Each line from the one that contains "harmonic average of" to the last line of the records below must be restated word for word.

[DATA TO PROCESS Boundary: Start]

DFT results

Compound  Space group  System  Method  Remark  Result  experiment
rhombohedral Cd2Mg3STe4  R3m  -  r2SCAN meta-GGA  -  enthalpy of formation -0.89 eV atom⁻¹  -
tetragonal Ag3Cl4Cu  I-42m  -  DFT (PBEsol)  without LO-TO splitting  highest optical phonon frequency at Γ 242 cm-1  -
cubic AgAuBaCa  F-43m  -  HSE06 hybrid DFT  -  incompressibility 31 GPa  -
trigonal GaSbSr  P3m1  -  PET-OMat-S+D3(BJ) (machine-learned potential)  -  enthalpy of formation -0.64 eV atom⁻¹  -
Cs2Li4Br5Cl  I-42m  -  PET-OMat-S+D3(BJ) (machine-learned potential)  -  atomic volume 28.2 Å3/atom  -
rhombohedral Cd2HgMg2Te5  R3m  -  AM05  -  harmonic average of the effective mass of holes over crystal directions 0.197 m_0  -
cubic F6RaRb  Pm-3  [001] axis strained uniaxially by -2%  r2SCAN meta-GGA  -  D_calc 5.075 g/cm3; average distance from each atom to its closest neighbor 2.261 Å; shortest bond length from Ra to its first coordination sphere 2.764 Å; maximum first-shell bond length around radium 2.802 Å; mean transverse strain ε_trans 0.686 %  -
ZnIn2Se4  Fd-3m  -  PET-OMat-S (machine-learned potential)  -  atomic volume 25.8 Å3/atom  ZnIn2Se4 (I-4): volume = 26.60 Å³/atom (diffraction)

Li18 Pb5 Si3 [P3m1] was studied in PET-OMat-S (machine-learned potential), where its G_VRH equals 16.93 GPa, its Hill Young's modulus E_H equals 42.97 GPa, its c11 equals 54.65 GPa, its c12 equals 27.85 GPa, its c13 equals 7.40 GPa and its c33 equals 84.64 GPa.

[DATA TO PROCESS Boundary: End]

ANSWER
rhombohedral Cd2HgMg2Te5  R3m  -  AM05  -  harmonic average of the effective mass of holes over crystal directions 0.197 m_0  -
cubic F6RaRb  Pm-3  [001] axis strained uniaxially by -2%  r2SCAN meta-GGA  -  D_calc 5.075 g/cm3; average distance from each atom to its closest neighbor 2.261 Å; shortest bond length from Ra to its first coordination sphere 2.764 Å; maximum first-shell bond length around radium 2.802 Å; mean transverse strain ε_trans 0.686 %  -
ZnIn2Se4  Fd-3m  -  PET-OMat-S (machine-learned potential)  -  atomic volume 25.8 Å3/atom  ZnIn2Se4 (I-4): volume = 26.60 Å³/atom (diffraction)

Li18 Pb5 Si3 [P3m1] was studied in PET-OMat-S (machine-learned potential), where its G_VRH equals 16.93 GPa, its Hill Young's modulus E_H equals 42.97 GPa, its c11 equals 54.65 GPa, its c12 equals 27.85 GPa, its c13 equals 7.40 GPa and its c33 equals 84.64 GPa.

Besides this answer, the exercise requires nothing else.